Bonferroni correction

Bonferroni correction controls the FWER\(\leq \alpha\) without any assumptions about the dependence among the hypotheses questions. But the drawback is that it is very conservative if there are a large number of tests or the test statistics are positively correlated.

For hypothesis questions, the Bonferroni method rejects the null hypothesis if \(p_i\leq \frac{\alpha}{m}\). Then it follows,

\[\text{FWER} = P\left\{\cup_{i = 1}^{m_0} \left(p_i\leq \frac{\alpha}{m}\right)\right\} \leq\sum_{i=1}^{m_0}\left\{ P\left(p_i\leq\frac{\alpha}{m}\right)\right\} = m_0\frac{\alpha}{m}\leq\alpha.\]

From the above derivation, we know that

  • the first \(\leq\) reduces to = when the \(m_0\) questions are independent.

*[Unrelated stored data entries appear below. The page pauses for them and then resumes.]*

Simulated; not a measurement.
{"formula": "BaYCuTe2S", "space_group": "Cmcm", "property": "electronic permittivity and Born charges", "method": {"name": "HSE06 perturbation theory, with the ions held, on the structure from r²SCAN+rVV10", "program": "dft", "known_error": "In our tests of HSE06 on 19 crystals without moments, the electronic permittivity was typically 2% from the measured one, and at worst 35% too low."}, "notes": ["The indices and the reflectance, at normal incidence, hold well below the gap and above the vibrations, and the polarisability is by Clausius and Mossotti's relation. A single permittivity is a mean over directions, and the single index and the reflectance follow from the mean electronic permittivity. The principal indices are listed lowest first, and the birefringence is their spread.", "Tensors have x along a and y in the plane of a and b, and a Born tensor is that of the atom at its site's listed position, with a row for each direction of the field.", "The structure's stability wasn't tested in HSE06.", "The values leave out spin–orbit coupling.", "The remaining notes are on the crystal's structure and ground state.", "r²SCAN+rVV10 puts Cu's and Ag's filled d levels too high, so such a compound's gap is typically 0.6 to 1.1 eV too narrow, and can close.", "With spin–orbit coupling a gap in r²SCAN+rVV10 is usually too narrow, so it needn't be nearer the real one than the gap without."], "caution": "Some of these results are doubtful; see the notes after them.", "structure": {"cell": {"a": 4.253, "b": 14.665, "c": 10.612}, "sites": [["Ba", "4c", 0, 0.2783, 0.25], ["Y", "4a", 0, 0, 0], ["Cu", "4c", 0, 0.5241, 0.25], ["Te", "8f", 0, 0.3586, 0.5625], ["S", "4c", 0, 0.9431, 0.25]], "relaxed_in": "r²SCAN+rVV10", "starting_structure": "a calculated one from the Open Quantum Materials Database"}, "values": {"electronic_permittivity": 7.3, "refractive_index": 2.7, "principal_refractive_indices": [2.658, 2.701, 2.745], "birefringence": 0.086, "reflectance_below_the_gap": 0.211, "electronic_polarisability_Å3_per_formula_unit": 26.8, "electronic_permittivity_tensor": [[7.53, 0, 0], [0, 7.07, 0], [0, 0, 7.29]], "born_charges_e": [{"site": "Ba", "mean": 2.89, "tensor": [[2.37, 0, 0], [0, 3.5, 0], [0, 0, 2.8]]}, {"site": "Y", "mean": 3.71, "tensor": [[4.36, 0, 0], [0, 2.67, 0.55], [0, 0.32, 4.12]]}, {"site": "Cu", "mean": 0.63, "tensor": [[0.76, 0, 0], [0, 0.55, 0], [0, 0, 0.58]]}, {"site": "Te", "mean": -2.32, "tensor": [[-2.59, 0, 0], [0, -2.32, 0.25], [0, 0.42, -2.04]]}, {"site": "S", "mean": -2.6, "tensor": [[-2.3, 0, 0], [0, -2.08, 0], [0, 0, -3.42]]}]}, "ground_state": {"method": "r²SCAN+rVV10", "program": "dft", "energy_above_hull_meV_per_atom": 14, "magnetic_order": "none"}, "notes_on_the_results": {"notes": ["Those differ slightly, which adds to the error of any difference between the runs, and can by itself fail a check.", "The field's first k-mesh was too coarse, so HSE06's response is from a finer one.", "Where the gap without exact exchange is narrow or closed, as it is here, HSE06's electronic permittivity can be far off."]}, "run_times": {"this_property": ["HSE06 single point (12 atoms, 24 k-points): 16 s on 16 vCPUs (AMD EPYC).", "HSE06 DFPT permittivity and Born charges with their ground state (12 atoms, 24 k-points): 13 min on 32 vCPUs (Intel Xeon).", "r²SCAN DFPT permittivity and Born charges with their ground state (12 atoms, 24 k-points): 1.8 min on 16 vCPUs (AMD EPYC).", "r²SCAN DFPT permittivity and Born charges with their ground state (12 atoms, 80 k-points, 240-point k-mesh for the density and further k-points of its own for the field's response): 2.1 min on 16 vCPUs (AMD EPYC).", "HSE06 DFPT permittivity and Born charges with their ground state (12 atoms, 108 k-points, further k-points of its own for the field's response): 3.1 min on 32 vCPUs (AMD EPYC).", "Together these used 9.6 vCPU-hours."]}}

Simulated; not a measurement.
{"formula": "SnNbO4", "space_group": "Cm", "property": "elastic stiffness", "method": {"name": "r²SCAN, from the stresses under strains of about 1% with the atoms relaxed, at 0 K", "program": "dft", "known_error": "In our tests of r²SCAN on semiconductors and insulators without moments, the bulk modulus was typically 6% from the measured one (167 crystals), and the shear modulus 4%, mostly too high (57)."}, "notes": ["The constants are the independent ones, in Voigt's notation, with x along a and y in the plane of a and b.", "The first three moduli are a polycrystal's, as Hill's means of Reuss's and Voigt's bounds, and they give the sound speeds and the Debye temperature. The hydrostatic bulk modulus is a single crystal's, in the limit of zero pressure. The minimum conductivity is Cahill's estimate of what vibrations alone would carry in the same solid fully disordered, at high temperature, and isn't the crystal's.", "An elastically stable crystal can still have unstable vibrations.", "The values leave out spin–orbit coupling.", "The remaining notes are on the crystal's structure and ground state.", "The gap in r²SCAN is typically 20 to 30% too narrow, by our tests."], "structure": {"cell": {"a": 13.219, "b": 3.832, "c": 6.277, "beta": 92.77}, "sites": [["Sn", "2a", 0, 0, 0], ["Sn", "2a", 0.4258, 0, 0.5137], ["Nb", "2a", 0.1408, 0, 0.5001], ["Nb", "2a", 0.2807, 0, 0.9718], ["O", "2a", 0.1363, 0, 0.8231], ["O", "2a", 0.1887, 0, 0.2219], ["O", "2a", 0.2797, 0, 0.6095], ["O", "2a", 0.3797, 0, 0.2095], ["O", "2a", 0.4414, 0, 0.8373], ["O", "2a", 0.5977, 0, 0.4812], ["O", "2a", 0.7957, 0, 0.9326], ["O", "2a", 0.9764, 0, 0.5171]], "relaxed_in": "r²SCAN", "starting_structure": "a calculated one from the Alexandria database"}, "values": {"bulk_modulus_GPa": 157, "shear_modulus_GPa": 60.8, "young_modulus_GPa": 161, "poisson_ratio": 0.33, "elastically_stable": true, "elastic_constants_GPa": {"C11": 245, "C12": 146, "C13": 81.8, "C22": 278, "C23": 82.9, "C33": 284, "C44": 35.2, "C55": 65.9, "C66": 57.7, "C15": -8.1, "C25": -10.7, "C35": -10.3, "C46": -4.6}, "density_g_per_cm3": 5.76, "hydrostatic_bulk_modulus_GPa": 156, "bulk_modulus_bounds_GPa": [156, 159], "shear_modulus_bounds_GPa": [56.6, 64.9], "universal_anisotropy_index": 0.74, "bulk_over_shear_modulus": 2.59, "young_moduli_along_x_y_z_GPa": [163, 186, 250], "linear_compressibilities_along_x_y_z_per_TPa": [2.29, 1.72, 2.39], "longitudinal_sound_speed_km_per_s": 6.43, "transverse_sound_speed_km_per_s": 3.25, "mean_sound_speed_km_per_s": 3.64, "debye_temperature_K": 458, "minimum_lattice_thermal_conductivity_W_per_m_K": 1.3}, "ground_state": {"method": "r²SCAN", "program": "dft", "energy_above_hull_meV_per_atom": 103, "magnetic_order": "none"}, "run_times": {"this_property": ["r²SCAN relaxation in a fixed cell for the elastic constants, 9 runs (12 atoms, 128 k-points): from 26 s (4 steps) to 4.9 min (9 steps) on 4 vCPUs, summing to 14 min."]}}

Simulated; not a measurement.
{"material": "amorphous Al₅₅Zn₃₅Si₁₀ oxide", "family": "silicate glasses and oxynitrides", "design": {"base": "Al", "second": "Si", "second_percent": 10, "third": "Zn", "third_percent": 35, "fourth": null, "fourth_percent": 0, "nitrogen": 0}, "nominal_atomic_percent": {"Al": 23.16, "O": 57.89, "Si": 4.21, "Zn": 14.74}, "method": "The learned potential PET-MAD-S 1.6 cooled 6 melts of about 101 atoms (starting temperature 3000 to 3500 K) at 66 to 77 K/ps, with its pressure corrected to DFT's, to 45% of their starting temperature, and then to 300 K in a few ps. r²SCAN+rVV10 then relaxed each glass's atoms and volume at 0 K. Springs kept the hot anions from pairing. So fast a quench leaves more disorder than a real glass has, and the composition may really crystallise or unmix. VASP then calculated the cells in r²SCAN+rVV10 at one k-point, without spin. A cell counts as relaxed if no force is over 0.15 eV/Å. A learned potential proposes how the ions follow a strain or a field, and directions in which it slides are pinned. That can leave one cell's modulus a fifth too high. The moduli are Voigt's averages, an upper bound. Neighbours are counted within 1.32 times the cation's usual distance to its three nearest anions, and their means are over the cations. The mean bond length averages each kind of bond's median. The formation energy is from the elements' crystals and molecules, whose runs had their own cutoff and k-meshes, with no correction. The electrons' responses are plain r²SCAN's. The spectrum is of independent electrons on a finer mesh, with the empty bands raised by HSE06's shift. Tauc's line is fitted where α is 30,000 to 200,000 per cm, and no gap is given where it ends well below the cells' lowest transitions. The index is at 633 nm, from ε∞ in a finite field, with that spectrum's dispersion.", "check_against_measurements": {"summary": "Against measurements on dense films and bulk glasses of oxides and oxynitrides, this method's mean error, and its root-mean-square error in a change, were: density 1% low and 5% (45 cases); Young's modulus 18% low and 21% (29 cases); index 1% high and 3% (34 cases); dielectric constant κ 3% low and 37% (76 cases); Tauc gap 13% low and 23% (31 cases, and 1 with no value). Over amorphous materials of all sorts, they were 1% high and 2% for 50 bond lengths, and 1% high and 13% for 53 coordination numbers. No formation energy or thermal conductivity was compared.", "properties": {"density": {"bar": "met", "least_change_taken_as_resolved": "12%"}, "Young's modulus": {"bar": "missed, with an error in a change of 21% (23% among films), against a bar of 11% and 64% for predicting no change", "least_change_taken_as_resolved": "26%"}, "refractive index": {"bar": "missed, with an error in a change of 4.1% among films, against a bar of 3.5% and 19% for predicting no change", "least_change_taken_as_resolved": "7%"}, "dielectric constant κ": {"bar": "missed, with an error in a change of 37% (45% among films), against a bar of 15% and 90% for predicting no change", "least_change_taken_as_resolved": "45%"}, "Tauc gap": {"bar": "missed, with an error in a change of 23%, against a bar of 9% and 39% for predicting no change", "least_change_taken_as_resolved": "26%"}, "mean bond length": {"bar": "missed, with an error in a change of 2.7% among films, against a bar of 2% and 22% for predicting no change", "least_change_taken_as_resolved": "4%"}, "mean coordination number": {"bar": "missed, with an error in a change of 13% (15% among films), against a bar of 10% and 69% for predicting no change", "least_change_taken_as_resolved": "17%"}}}, "density_g_per_cm3": {"mean": 3.771, "standard_error": 0.018, "cells": 6}, "youngs_modulus_gpa": {"mean": 115.093, "standard_error": 3.717, "cells": 6}, "refractive_index": {"mean": 1.728, "standard_error": 0.005, "cells": 4}, "static_dielectric_constant": {"mean": 9.701, "standard_error": 0.622, "cells": 4}, "tauc_gap_ev": {"mean": 4.083, "standard_error": 0.048, "cells": 4}, "mean_coordination": {"mean": 4.357, "standard_error": 0.029, "cells": 6}, "mean_bond_length_angstrom": {"mean": 1.849, "standard_error": 0.002, "cells": 6}, "formation_energy_ev_per_atom": {"mean": -2.699, "standard_error": 0.003, "cells": 6}, "reuss_lower_bound_on_youngs_modulus_gpa": 105.721, "neighbours": {"Al": {"O": {"number": 4.429, "median_distance_angstrom": 1.79}}, "O": {"Al": {"number": 1.766, "median_distance_angstrom": 1.79}, "Si": {"number": 0.296, "median_distance_angstrom": 1.631}, "Zn": {"number": 1.103, "median_distance_angstrom": 2.0}}, "Si": {"O": {"number": 4.0, "median_distance_angstrom": 1.631}}, "Zn": {"O": {"number": 4.348, "median_distance_angstrom": 2.0}}}, "spectrum": {"note": "Near and below the gap it includes the defect states that so fast a quench leaves.", "photon_energy_ev": [3.1, 3.6, 4.1, 4.6, 5.1, 5.6, 6.1, 6.6, 7.1], "epsilon_2": [0.0, 0.0, 0.001, 0.048, 0.143, 0.353, 0.557, 0.721, 0.849]}, "notes_on_the_results": {"remarks": ["HSE06's highest filled and lowest empty levels at Γ, which may be a defect's, lie 4.42, 4.37, 4.18, 4.24 eV apart in the cells. It puts the six levels on each side of the gap 1.31 eV further apart, on average, than r²SCAN does.", "Tauc's line is fitted to the cells' mean r²SCAN spectrum of independent electrons, raised by that much, where α is 30,000 to 200,000 cm⁻¹. α first reaches 10,000 cm⁻¹ at 4.85 eV and 100,000 cm⁻¹ at 6.30 eV.", "The cells' own indices are 1.741, 1.721, 1.720, 1.731, and those cells' mean density is 3.780 g/cm³."]}, "run_times": ["melt and quench on the learned potential PET-MAD-S 1.6 (with VASP's single points, to correct its pressure), 6 runs (98 to 102 atoms): 5,230 to 8,225 s each on 4 vCPUs (AMD EPYC, Intel Xeon).", "r²SCAN+rVV10 relaxation in VASP, 6 runs (98 to 102 atoms): 459 to 2,076 s each on 16 vCPUs (AMD EPYC, Intel Xeon).", "r²SCAN response to a field in VASP, 4 runs (100 to 102 atoms): 562 to 2,416 s each on 16 vCPUs (AMD EPYC, Intel Xeon).", "r²SCAN+rVV10 force constants in VASP, 4 runs (100 to 102 atoms): 979 to 1,251 s each on 16 vCPUs (AMD EPYC, Intel Xeon).", "r²SCAN+rVV10 elastic constants in VASP, 6 runs (98 to 102 atoms): 1,586 to 2,411 s each on 16 vCPUs (AMD EPYC, Intel Xeon).", "HSE06 levels in VASP, 4 runs (100 to 102 atoms): 174 to 233 s each on 16 vCPUs (AMD EPYC).", "r²SCAN optical spectrum in VASP, 4 runs (100 to 102 atoms): 455 to 1,241 s each on 16 vCPUs (AMD EPYC, Intel Xeon)."]}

If they are highly correlated, the probability of the union of the \(m_0\) events can be far less than the summation of the individual \(m_0\) probability, leading to a conservative conclusion.
  • the second \(\leq\) reduces to = when all the null hypotheses are true in reality. We will see that the following Holm–Bonferroni method corrects \(\frac{\alpha}{m}\) to \(\frac{\alpha}{m_0}\).

Holm–Bonferroni method

Holm–Bonferroni method also intends to control the FWER but it is uniformly more powerful than the Bonferroni correction. By Bonferroni method, it control the FWER by adjusting the rejection criteria of each of the individual hypotheses.

1) Procedure:

  • Let \(H_1, H_2, \ldots, H_m\) be a family of \(m\) null hypotheses and \(p_1, p_2, \ldots, p_m\) the corresponding p-values.
  • Sort the p-values in increasing order, \(p_{(1)}, p_{(2)}, \ldots, p_{(m)}\) and the associated hypotheses are \(H_{(1)}, H_{(2)}, \ldots, H_{(m)}\).
  • For a given significance level \(\alpha\), let \(k\) be the minimal index such that \(p_{(k)}>\frac{\alpha}{m+1-k}\).
  • Reject the null hypothese \(H_{(1)}, \ldots, H_{(k-1)}\) and do not reject \( H_{(k)}, \ldots, H_{(m)}\).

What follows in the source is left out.